As a footnote, I might be persuaded that parties created on the floor of the House of Commons, as the Greens arguably were in 2008 and as the SD is now, might be an exception. (The Greens had a strong support base before then, though, whereas the SD can't show any level of grassroots support whatsoever from election results.) Otherwise a hard-and-fast 'representation' rule could be open to abuse, with every independent deciding to form his or her own party. (Don't get me wrong, I like Brent Rathgeber, a Conservative-turned-Independent MP from Alberta, and I think people would be well-advised to listen to him, but I wouldn't support him entering a leaders' debate.)
Elizabeth May is Worth Including
Those of you who have watched both debates, as I did, noticed a few stark differences between them. Firstly, the Macleans format was just all-around better. Paul Wells was an effective moderator, guiding the debate well but staying out of it, whereas the Globe debate was marked by various free-for-alls of all three talking over each other.

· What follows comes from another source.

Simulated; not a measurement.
{"step": "CHC(CH)O* → CHC(C)O* + H*", "face": "Ru(10-15)", "about": "Part of a network of reactions for the thermal atomic layer deposition of Ru on itself. The slab was cut from the crystal at rev-vdW-DF2's lattice (a = 2.711, c = 4.276 Å), and is 7.2 Å thick, with its lowest 50% of atoms held. It has narrow (0001) terraces, between steps of both close-packed sorts. In rev-vdW-DF2's tests of this slab with Cl, CO and an adatom, a finer k-mesh than the energies' moved an energy of adsorption by up to 0.01 eV (0.6%), a wider cell (where the site was the same) by 0.01 eV (0.6%), and more held layers by 0.13 eV (7.0%), where the percentages are of those energies' mean size.", "method": "Plane-wave PAW DFT in our DFT code. rev-vdW-DF2 made the structures and vibrations, from starts that learned potentials proposed, and r²SCAN+rVV10, optB88-vdW and RPBE are single points on those structures. optB88-vdW is close kin to rev-vdW-DF2, so their agreement shows little, and RPBE has no dispersion, so it binds large fragments too weakly. A star marks what is adsorbed. Each fragment is alone in its cell on a clean face, where a film that grows is crowded and rough. Energies are electronic, with no zero-point energy unless they say so. The slab is Ru80, with its lowest 40 atoms held, in a cell of 1.35 nm² by 22.5 Å, with a dipole correction. Its k-mesh is 2×2 shifted for structures and 3×3 for energies, which are extrapolated from a Gaussian smearing of 0.2 eV. Each energy had a search for lower electronic states. rev-vdW-DF2's also tested for a magnet, and the other methods have spin only where it found one. Reactants and products are each at their lowest found, and apart, from runs that aren't among those timed here. Atoms count as bonded within 1.22 times the sum of their covalent radii plus 0.1 Å, and hollows of different stacking aren't told apart.", "search": "The learned potential PET-MAD began 18 scans and 40 guesses with the bonds half made, and refined the lowest, which it also tried at 24 other places. Another learned potential climbed from 32 copies of the lowest tops. DFT tried 2 of the lowest paths, and a lower one may exist. Moves between sites and conformers are taken to be faster than the step. One calculator jumped between all these structures, which is the likely cause of any warning on its trajectory's energy.", "known_errors": ["Against 15 barriers of small molecules on Ru, Rh, Ir and NiAl, derived from measurements (three are those of functionals that match molecular beams, one of them RPBE), the mean absolute error was 0.41 eV (46% of the mean size) in rev-vdW-DF2, 0.50 (55%) in r²SCAN+rVV10, 0.35 (39%) in optB88-vdW and 0.16 (18%) in RPBE. On average rev-vdW-DF2 put the 7 from the gas 0.56 eV (77%) too low, the 5 splittings on the surface 0.29 eV (31%) too low and the 3 recombinations 0.28 eV (22%) too high. In rev-vdW-DF2, 29 differences between them of over 0.2 eV (0.87 on average) were 58% off, and 86% had the right sign. So rev-vdW-DF2 missed our pass mark (0.2 eV and 25%, with differences under 50% off and 85% right in sign). RPBE met it. Trends between faces are barely tested. No measured case had a halogen, a precursor or a large ligand, or was on Mo or a silicide.", "A random 162 steps were searched again on PET-MAD alone, about three times as hard and from another seed. In rev-vdW-DF2 its top was over 0.1 eV lower (about 14% of a typical barrier) in 24, and that much higher in 11. Only 10 of the lower ones were converged saddles that lead to the products, and those were at most 0.5 eV lower.", "As a test of the program alone, VASP made r²SCAN+rVV10 single points on the same structures for 83 steps of smaller fragments without spin. Its barriers differed from our DFT code's by a mean 0.003 eV (0.5% of their mean size), and by at most 0.01."], "outcome": "The top is a saddle that was converged on DFT's forces, with a negative curvature along its mode. DFT relaxations from its two sides gave the structures before and after it.", "top_above_the_reactants_eV": {"rev-vdW-DF2": 0.41, "r²SCAN+rVV10": 0.36, "optB88-vdW": 0.57, "RPBE": 0.54, "range": "0.21 eV, 45% of their mean size (0.21 eV without RPBE)"}, "reaction_energy_eV": {"rev-vdW-DF2": -0.29, "r²SCAN+rVV10": -0.38, "optB88-vdW": -0.17, "RPBE": -0.22, "range": "0.21 eV, 79% of their mean size (0.21 eV without RPBE)", "signs": "agree"}, "rates": {"about": "By transition-state theory, at kT/h over the highest in free energy of the top and the two sides, with no tunnelling, diffusion or count of equivalent paths. Where two fragments meet, a constant is per site, and is to be multiplied by both coverages. The adsorbate's atoms vibrate harmonically on a rigid slab, with imaginary modes and those under 50 cm⁻¹ raised to that, which understates the entropy of what is loosely bound.", "°C": [200, 300, 400], "forward": {"rev-vdW-DF2_zero_point_change_to_the_top_eV": -0.16, "rev-vdW-DF2_prefactor_over_the_top_at_300_°C_per_s": "7.3e+12", "log10_rate_constant_per_s": {"rev-vdW-DF2": [10.1, 10.6, 11.0], "r²SCAN+rVV10": [10.6, 11.0, 11.4], "optB88-vdW": [8.4, 9.2, 9.8], "RPBE": [8.8, 9.5, 10.1], "range": [2.2, 1.8, 1.6], "range_without_RPBE": [2.2, 1.8, 1.6]}}, "backward": {"rev-vdW-DF2_zero_point_change_to_the_top_eV": -0.03, "rev-vdW-DF2_prefactor_over_the_top_at_300_°C_per_s": "7.0e+12", "log10_rate_constant_per_s": {"rev-vdW-DF2": [5.7, 7.0, 7.9], "r²SCAN+rVV10": [5.2, 6.6, 7.5], "optB88-vdW": [5.2, 6.6, 7.6], "RPBE": [5.0, 6.4, 7.4], "range": [0.7, 0.6, 0.5], "range_without_RPBE": [0.5, 0.4, 0.4]}}}, "in_rev-vdW-DF2": {"apart": {"CHC(CH)O*": "C to 2 Ru (×2); C to 1 Ru; O to 1 Ru", "CHC(C)O*": "C to 3 Ru; C to 1 Ru; C to 2 Ru; O to 1 Ru", "H*": "H to 2 Ru"}, "along_the_path": {"before": {"eV_against_the_top_on_the_structures_mesh": -0.24, "parting_C1–H2_Å": 1.13, "bonded": "C to 3 Ru (×2); C to 1 Ru; O to 1 Ru"}, "top": {"eV_against_the_top_on_the_structures_mesh": 0.0, "parting_C1–H2_Å": 1.53, "bonded": "C to 3 Ru; H to 1 Ru; C to 1 Ru; C to 2 Ru; O to 1 Ru"}, "after": {"eV_against_the_top_on_the_structures_mesh": -0.67, "parting_C1–H2_Å": 3.83, "bonded": "C to 3 Ru; H to 2 Ru; C to 1 Ru; C to 2 Ru; O to 1 Ru"}}, "at_the_top": {"bonds_to_the_slab_Å": {"C1–Ru(s)": [1.97, 2.07, 2.12], "H2–Ru(s)": [1.78], "C3–Ru(s)": [2.25], "C4–Ru(s)": [2.04, 2.29], "O6–Ru(s)": [2.01]}, "own_bonds_Å": {"C1–C3": 1.46, "C3–C4": 1.45, "C4–H5": 1.11, "C3–O6": 1.34}, "bader_charge_e": -1.26, "bader_charges_e": {"C1": -0.46, "H2": -0.06, "C3": 0.57, "C4": -0.32, "H5": 0.04, "O6": -1.02}, "work_function_eV": {"clean": 4.87, "with_it": 4.95}, "d_band_centre_of_the_bonded_atoms_when_clean_eV": -1.49, "largest_move_of_a_slab_atom_Å": 0.17, "wavenumbers_cm-1": "773i 182 235 348 360 399 457 600 627 654 702 742 928 1053 1176 1221 1387 2890", "structure_Å": "C1 0.00 0.00 0.02; H2 0.81 1.27 0.30; C3 0.67 -1.06 0.77; C4 0.15 -2.39 0.52; H5 0.71 -3.18 1.05; O6 1.81 -0.86 1.45; Ru(s) 0.70 -1.35 -1.45; Ru(s) 0.38 1.43 -1.42; Ru(s) -1.84 -0.18 -0.65; Ru(s) -1.44 -2.88 -0.65; Ru(s) 3.07 -1.02 -0.11"}}, "run_times": ["a search for a fragment's poses with the learned potential PET-MAD (86 atoms): 654 s on 16 vCPUs (AMD EPYC).", "a search for a step's saddles with the learned potential PET-MAD (86 atoms): 884 s on 16 vCPUs (AMD EPYC).", "rev-vdW-DF2 search for a saddle and its ends in our DFT code, with the learned potential PET-MAD choosing the steps (86 atoms): 690 s on 16 vCPUs (AMD EPYC).", "rev-vdW-DF2 relaxation of a slab in our DFT code (80 atoms): 45 s on 16 vCPUs (AMD EPYC).", "rev-vdW-DF2 single point on a slab in our DFT code, with a search for lower electronic states, 3 runs (80 to 86 atoms): 29 to 407 s each on 16 vCPUs (AMD EPYC).", "r²SCAN+rVV10 single point on a slab in our DFT code, with a search for lower electronic states, 2 runs (80 to 86 atoms): 156 to 299 s each on 16 vCPUs (AMD EPYC, Intel Xeon).", "optB88-vdW single point on a slab in our DFT code, with a search for lower electronic states, 2 runs (80 to 86 atoms): 54 to 62 s each on 16 vCPUs (AMD EPYC).", "RPBE single point on a slab in our DFT code, with a search for lower electronic states, 2 runs (80 to 86 atoms): 37 to 130 s each on 16 vCPUs (AMD EPYC, Intel Xeon).", "searches for saddles and their ends with a learned potential, and not DFT (86 atoms): 15 s on one shared H100.", "rev-vdW-DF2 force constants of an adsorbate by finite differences in our DFT code (86 atoms): 2,617 s on 16 vCPUs (Intel Xeon)."]}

But the biggest difference was Elizabeth May. On most policy areas, she absolutely shone in the Macleans debate. While the other leaders were largely sticking to talking points, she looked unscripted, but was rapidly firing off various accurate and important facts, and checking the other leaders' facts on the spot. She was sharp, and looked like the one with the best grasp of the issues, all around. She was the only one who showed up looking to have an adult conversation about the issues facing Canada, and the debate was immeasurably better for her participation.
I particularly liked her zinger that whomever advised Harper that his moratorium on Senate appointments is constitutional 'needs to go back to law school'. Because it's almost certainly true.
Her perspective was sorely missing at the Globe and Mail debate. And while she was 'live-tweeting' her responses to the various questions...well, firstly, it isn't the same. In a debate, she's putting a fact to Mr. Harper and asking him to respond to it; when live-tweeting, it's more like fact-checking. Secondly, if you were trying to follow the bedlam of the debate itself, it was pretty much impossible to watch May's video clips at the same time.
So, organizers of the Munk debate, invite Elizabeth May. She was elected to Parliament under the Green banner, as leader of a national party, with a wide support base across the country.
If you can't fit the leader of such a party into your debate format (whether or not that means you have to invite other leaders as well), then you have no business running a televised election debate in the first place.